The index contains Norwegian terms, but lots of inline HTML, etc
is probably increasing the index term count (should 'wash' these
unwanted terms away when indexing documents). The analysis below
shows that TermInfosReader.java:132 -> get() is trying to allocate
a huge memory slab.

----------- analysis -----------
<AF[338]: Allocation Failure. need 532676624 bytes, 105670 ms since last AF>
<AF[338]: managing allocation failure, action=2 (64317856/2044721664)>
<GC(750): GC cycle started Thu Jun 9 10:48:00 2005
<GC(750): freed 593221816 bytes, 32% free (657539672/2044721664), in 10944 ms>
<GC(750): mark: 2888 ms, sweep: 239 ms, compact: 7817 ms>
<GC(750): refs: soft 0 (age >= 32), weak 356, final 1083, phantom 0>
<GC(750): moved 16099123 objects, 1183312592 bytes, reason=1, used 13328 more bytes>
<AF[338]: managing allocation failure, action=3 (657539672/2044721664)>
<AF[338]: managing allocation failure, action=4 (657539672/2044721664)>
<AF[338]: managing allocation failure, action=6 (657539672/2044721664)>
JVMDG217: Dump Handler is Processing OutOfMemory - Please Wait.
---------- end of analysis ------------

An analysis of the heap dump shows that the two largest contiguous
memory segmets at the time, was 512,230,096 and 137,232,560 bytes large.

'need 532676624 bytes' means that something is allocating a 500Mb slab
of memory.
'action=2' means that this much memory was not available at all; and it
goes through a normal GC cycle.
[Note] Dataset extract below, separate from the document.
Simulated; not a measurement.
{"series": "Wet etching by peracetic acid, as an oxidant, with 3 further water molecules: Si–H, with SiH₃ or GeH₃ on the centre", "what_changes": "the number of GeH₃ groups on the centre", "about": "These values are gathered from the members' own records, and the series may have further members that aren't given here. A pair of members is compared in the methods that have both. The methods disagree on it if two put it in opposite orders, each by more than any stated margin, and it's otherwise too close to tell if one is within that margin. Signs are counted likewise. A percentage is null where the mean size is within the margin. Agreement between methods doesn't show that they're right.", "quantities": [{"quantity": "the free-energy barrier at 25 °C, in kJ/mol, as the largest rise from the separate reactants, their complex or an intermediate", "methods_and_checks": ["Each cluster is a free molecule, whose name gives the bond that breaks after a dash, or as atoms 1 and 2 of its SMILES, and one step's rate isn't a film's etch rate. The functionals' values are def2-TZVPD single points by PySCF 2.15.1, in SMD water unless another continuum is named, on B3LYP-D4's structures, which a learned potential proposed, and with B3LYP-D4's vibrations. Any CCSD(T) is Psi4 1.11's DLPNO, with MP2's correction to the basis limit and ωB97M-V's solvation. The separate reactants are the cluster alone, and the etchant with its waters, each at 1 mol/L but for water, which is pure. These calculations missed their check against measurements. ωB97M-V's barriers are 14 kJ/mol (18%) off on average for molecules in water, and order 50 of 53 clearly different pairs rightly, but its differences are about as far off as the measured ones are large. Against films' etch rates it's 29 kJ/mol (31%) off for Si, Ge and their compounds, and 41 (51%) too low for metals' oxides. It orders only 25 of 35 clear pairs of films rightly, and wrongly makes nitride faster than silica in dilute HF, and Ge slower than Si in H₂O₂.", "In our oxidations by peroxides, ωB97M-V is on average 16 kJ/mol (about 16% of the barrier) above CCSD(T) at 38 highest saddles whose O–O is over 1.7 Å, by up to 31, but only 1 (about 2%) above at 94 shorter ones. So a barrier with a long O–O is probably too high, and its choice between two mechanisms with unlike O–O lengths is unreliable."], "members": [{"member": "Si(SiH₃)₃–H", "note": "Oxidation in one step. Its record lists a doubt.", "ωB97M-V": 144.4, "PBE0-D3(BJ)": 113.6, "r²SCAN-D4": 76.6, "LC-ωPBE-D3(BJ)": 165.2, "CCSD(T)": 123.4, "ωB97M-V in C-PCM": 149.4}, {"member": "Si(GeH₃)(SiH₃)₂–H", "note": "Oxidation in one step. Its record lists a doubt.", "ωB97M-V": 144.0, "PBE0-D3(BJ)": 110.9, "r²SCAN-D4": 76.9, "LC-ωPBE-D3(BJ)": 163.0, "ωB97M-V in C-PCM": 157.0}, {"member": "Si(GeH₃)₂(SiH₃)–H", "note": "Oxidation in one step. Its record lists a doubt.", "ωB97M-V": 140.0, "PBE0-D3(BJ)": 108.3, "r²SCAN-D4": 73.8, "LC-ωPBE-D3(BJ)": 159.1, "ωB97M-V in C-PCM": 157.2}, {"member": "Si(GeH₃)₃–H", "note": "Oxidation in one step. Its record lists a doubt.", "ωB97M-V": 141.2, "PBE0-D3(BJ)": 107.7, "r²SCAN-D4": 74.6, "LC-ωPBE-D3(BJ)": 160.1, "ωB97M-V in C-PCM": 157.2}], "agreement": {"margin": 4.0, "all methods": {"on_each_member's_sign": {"agree": 4, "disagree": 0}, "on_each_pair's_order": {"agree": 0, "disagree": 2, "too_close_to_tell": 4}}, "PBE0-D3(BJ) against ωB97M-V": {"on_each_member's_sign": {"agree": 4, "disagree": 0}, "on_each_pair's_order": {"agree": 1, "disagree": 0, "too_close_to_tell": 5}, "mean_difference": -32.3, "mean_absolute_difference_as_percent_of_the_mean_size": 22.7, "mean_absolute_difference_in_changes_between_members_as_percent_of_their_mean_size": null}, "r²SCAN-D4 against ωB97M-V": {"on_each_member's_sign": {"agree": 4, "disagree": 0}, "on_each_pair's_order": {"agree": 0, "disagree": 0, "too_close_to_tell": 6}, "mean_difference": -66.9, "mean_absolute_difference_as_percent_of_the_mean_size": 47.0, "mean_absolute_difference_in_changes_between_members_as_percent_of_their_mean_size": null}, "LC-ωPBE-D3(BJ) against ωB97M-V": {"on_each_member's_sign": {"agree": 4, "disagree": 0}, "on_each_pair's_order": {"agree": 1, "disagree": 0, "too_close_to_tell": 5}, "mean_difference": 19.4, "mean_absolute_difference_as_percent_of_the_mean_size": 13.7, "mean_absolute_difference_in_changes_between_members_as_percent_of_their_mean_size": null}, "ωB97M-V in C-PCM against ωB97M-V": {"on_each_member's_sign": {"agree": 4, "disagree": 0}, "on_each_pair's_order": {"agree": 0, "disagree": 1, "too_close_to_tell": 5}, "mean_difference": 12.8, "mean_absolute_difference_as_percent_of_the_mean_size": 9.0, "mean_absolute_difference_in_changes_between_members_as_percent_of_their_mean_size": null}}}, {"quantity": "the path's highest free energy above the separate reactants at 25 °C, in kJ/mol", "methods_and_checks": ["Each cluster is a free molecule, whose name gives the bond that breaks after a dash, or as atoms 1 and 2 of its SMILES, and one step's rate isn't a film's etch rate. The functionals' values are def2-TZVPD single points by PySCF 2.15.1, in SMD water unless another continuum is named, on B3LYP-D4's structures, which a learned potential proposed, and with B3LYP-D4's vibrations. Any CCSD(T) is Psi4 1.11's DLPNO, with MP2's correction to the basis limit and ωB97M-V's solvation. The separate reactants are the cluster alone, and the etchant with its waters, each at 1 mol/L but for water, which is pure. These calculations missed their check against measurements. ωB97M-V's barriers are 14 kJ/mol (18%) off on average for molecules in water, and order 50 of 53 clearly different pairs rightly, but its differences are about as far off as the measured ones are large. Against films' etch rates it's 29 kJ/mol (31%) off for Si, Ge and their compounds, and 41 (51%) too low for metals' oxides. It orders only 25 of 35 clear pairs of films rightly, and wrongly makes nitride faster than silica in dilute HF, and Ge slower than Si in H₂O₂.", "In our oxidations by peroxides, ωB97M-V is on average 16 kJ/mol (about 16% of the barrier) above CCSD(T) at 38 highest saddles whose O–O is over 1.7 Å, by up to 31, but only 1 (about 2%) above at 94 shorter ones. So a barrier with a long O–O is probably too high, and its choice between two mechanisms with unlike O–O lengths is unreliable."], "members": [{"member": "Si(SiH₃)₃–H", "ωB97M-V": 144.4, "PBE0-D3(BJ)": 113.6, "r²SCAN-D4": 76.6, "LC-ωPBE-D3(BJ)": 165.2, "CCSD(T)": 123.4, "ωB97M-V in C-PCM": 149.4}, {"member": "Si(GeH₃)(SiH₃)₂–H", "ωB97M-V": 144.0, "PBE0-D3(BJ)": 110.9, "r²SCAN-D4": 76.9, "LC-ωPBE-D3(BJ)": 163.0, "ωB97M-V in C-PCM": 157.0}, {"member": "Si(GeH₃)₂(SiH₃)–H", "ωB97M-V": 140.0, "PBE0-D3(BJ)": 108.3, "r²SCAN-D4": 73.8, "LC-ωPBE-D3(BJ)": 159.1, "ωB97M-V in C-PCM": 157.2}, {"member": "Si(GeH₃)₃–H", "ωB97M-V": 141.2, "PBE0-D3(BJ)": 107.7, "r²SCAN-D4": 74.6, "LC-ωPBE-D3(BJ)": 160.1, "ωB97M-V in C-PCM": 157.2}], "agreement": {"margin": 4.0, "all methods": {"on_each_member's_sign": {"agree": 4, "disagree": 0}, "on_each_pair's_order": {"agree": 0, "disagree": 2, "too_close_to_tell": 4}}, "PBE0-D3(BJ) against ωB97M-V": {"on_each_member's_sign": {"agree": 4, "disagree": 0}, "on_each_pair's_order": {"agree": 1, "disagree": 0, "too_close_to_tell": 5}, "mean_difference": -32.3, "mean_absolute_difference_as_percent_of_the_mean_size": 22.7, "mean_absolute_difference_in_changes_between_members_as_percent_of_their_mean_size": null}, "r²SCAN-D4 against ωB97M-V": {"on_each_member's_sign": {"agree": 4, "disagree": 0}, "on_each_pair's_order": {"agree": 0, "disagree": 0, "too_close_to_tell": 6}, "mean_difference": -66.9, "mean_absolute_difference_as_percent_of_the_mean_size": 47.0, "mean_absolute_difference_in_changes_between_members_as_percent_of_their_mean_size": null}, "LC-ωPBE-D3(BJ) against ωB97M-V": {"on_each_member's_sign": {"agree": 4, "disagree": 0}, "on_each_pair's_order": {"agree": 1, "disagree": 0, "too_close_to_tell": 5}, "mean_difference": 19.4, "mean_absolute_difference_as_percent_of_the_mean_size": 13.7, "mean_absolute_difference_in_changes_between_members_as_percent_of_their_mean_size": null}, "ωB97M-V in C-PCM against ωB97M-V": {"on_each_member's_sign": {"agree": 4, "disagree": 0}, "on_each_pair's_order": {"agree": 0, "disagree": 1, "too_close_to_tell": 5}, "mean_difference": 12.8, "mean_absolute_difference_as_percent_of_the_mean_size": 9.0, "mean_absolute_difference_in_changes_between_members_as_percent_of_their_mean_size": null}}}, {"quantity": "the free energy of the whole reaction with the neutral reagent, between separate molecules with no explicit water at 25 °C, in kJ/mol", "methods_and_checks": ["Each cluster is a free molecule, whose name gives the bond that breaks after a dash, or as atoms 1 and 2 of its SMILES, and one step's rate isn't a film's etch rate. The functionals' values are def2-TZVPD single points by PySCF 2.15.1, in SMD water unless another continuum is named, on B3LYP-D4's structures, which a learned potential proposed, and with B3LYP-D4's vibrations. Any CCSD(T) is Psi4 1.11's DLPNO, with MP2's correction to the basis limit and ωB97M-V's solvation. The separate reactants are the cluster alone, and the etchant with its waters, each at 1 mol/L but for water, which is pure.", "Against eight measured equilibria, ωB97M-V's net reactions are 28 kJ/mol (109%) too favourable for the four in which HF replaces a borate's OH, and 6 (47%) off on average for the rest."], "members": [{"member": "Si(SiH₃)₃–H", "ωB97M-V": -395.1, "PBE0-D3(BJ)": -386.7, "r²SCAN-D4": -381.6, "LC-ωPBE-D3(BJ)": -396.7, "CCSD(T)": -402.4, "ωB97M-V in C-PCM": -390.6}, {"member": "Si(GeH₃)(SiH₃)₂–H", "ωB97M-V": -396.4, "PBE0-D3(BJ)": -387.8, "r²SCAN-D4": -383.0, "LC-ωPBE-D3(BJ)": -397.9, "CCSD(T)": -404.1, "ωB97M-V in C-PCM": -392.1}, {"member": "Si(GeH₃)₂(SiH₃)–H", "ωB97M-V": -398.4, "PBE0-D3(BJ)": -389.6, "r²SCAN-D4": -385.1, "LC-ωPBE-D3(BJ)": -399.8, "CCSD(T)": -406.7, "ωB97M-V in C-PCM": -394.2}, {"member": "Si(GeH₃)₃–H", "ωB97M-V": -400.2, "PBE0-D3(BJ)": -391.2, "r²SCAN-D4": -386.9, "LC-ωPBE-D3(BJ)": -401.4, "CCSD(T)": -408.5, "ωB97M-V in C-PCM": -395.9}], "agreement": {"margin": 4.0, "all methods": {"on_each_member's_sign": {"agree": 4, "disagree": 0}, "on_each_pair's_order": {"agree": 1, "disagree": 0, "too_close_to_tell": 5}}, "PBE0-D3(BJ) against ωB97M-V": {"on_each_member's_sign": {"agree": 4, "disagree": 0}, "on_each_pair's_order": {"agree": 1, "disagree": 0, "too_close_to_tell": 5}, "mean_difference": 8.7, "mean_absolute_difference_as_percent_of_the_mean_size": 2.2, "mean_absolute_difference_in_changes_between_members_as_percent_of_their_mean_size": null}, "r²SCAN-D4 against ωB97M-V": {"on_each_member's_sign": {"agree": 4, "disagree": 0}, "on_each_pair's_order": {"agree": 1, "disagree": 0, "too_close_to_tell": 5}, "mean_difference": 13.4, "mean_absolute_difference_as_percent_of_the_mean_size": 3.4, "mean_absolute_difference_in_changes_between_members_as_percent_of_their_mean_size": null}, "LC-ωPBE-D3(BJ) against ωB97M-V": {"on_each_member's_sign": {"agree": 4, "disagree": 0}, "on_each_pair's_order": {"agree": 1, "disagree": 0, "too_close_to_tell": 5}, "mean_difference": -1.42, "mean_absolute_difference_as_percent_of_the_mean_size": 0.4, "mean_absolute_difference_in_changes_between_members_as_percent_of_their_mean_size": null}, "CCSD(T) against ωB97M-V": {"on_each_member's_sign": {"agree": 4, "disagree": 0}, "on_each_pair's_order": {"agree": 1, "disagree": 0, "too_close_to_tell": 5}, "mean_difference": -7.9, "mean_absolute_difference_as_percent_of_the_mean_size": 2.0, "mean_absolute_difference_in_changes_between_members_as_percent_of_their_mean_size": null}, "ωB97M-V in C-PCM against ωB97M-V": {"on_each_member's_sign": {"agree": 4, "disagree": 0}, "on_each_pair's_order": {"agree": 1, "disagree": 0, "too_close_to_tell": 5}, "mean_difference": 4.32, "mean_absolute_difference_as_percent_of_the_mean_size": 1.1, "mean_absolute_difference_in_changes_between_members_as_percent_of_their_mean_size": null}}}]}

The GC cycle needs to perform a
compaction to be able to make a 500Mb slab available, which takes around
8 seconds.
'action=3', 4 and 6 indicate that the compaction did not help, and that
even though there is around 650Mb free space in the heap, there is no
block large enough to hold the requestet array.

This, in turn triggers a normal OutOfMemory, which we have configured to
trigger a thread dump. (see below)

--------- thread dump -------------
1XMCURTHDINFO Current Thread Details
NULL ----------------------
3XMTHREADINFO "tcpConnection-6802-91" (TID:10D10D70, sys_thread_t:A3A96D50,
state:R, native ID:4F8097) prio=5
4XESTACKTRACE at
org.apache.lucene.index.TermInfosReader.get(TermInfosReader.java:132)
4XESTACKTRACE at
org.apache.lucene.index.SegmentReader.docFreq(SegmentReader.java:253)
4XESTACKTRACE at
org.apache.lucene.search.IndexSearcher.docFreq(IndexSearcher.java:69)
4XESTACKTRACE at org.apache.lucene.search.Similarity.idf(Similarity.java:255)
4XESTACKTRACE at
org.apache.lucene.search.TermQuery$TermWeight.sumOfSquaredWeights(TermQuery.java:47)
4XESTACKTRACE at
org.apache.lucene.search.BooleanQuery$BooleanWeight.sumOfSquaredWeights(BooleanQuery.java:110)
4XESTACKTRACE at
org.apache.lucene.search.BooleanQuery$BooleanWeight.sumOfSquaredWeights(BooleanQuery.java:110)
4XESTACKTRACE at org.apache.lucene.search.Query.weight(Query.java:86)
4XESTACKTRACE at
org.apache.lucene.search.IndexSearcher.search(IndexSearcher.java:85)
4XESTACKTRACE at org.apache.lucene.search.Hits.getMoreDocs(Hits.java:64)
4XESTACKTRACE at org.apache.lucene.search.Hits.<init>(Hits.java:43)
4XESTACKTRACE at org.apache.lucene.search.Searcher.search(Searcher.java:33)
[lots more non-apache stuff underneath cropped]
--------- end thread dump -------------

The thread dump indicates that it is lucene which is the culprit, trying
to allocate the 500+Mb slab. What is interesting is that the number of
bytes it tries to allocate is exactly the same every time (532676624 bytes)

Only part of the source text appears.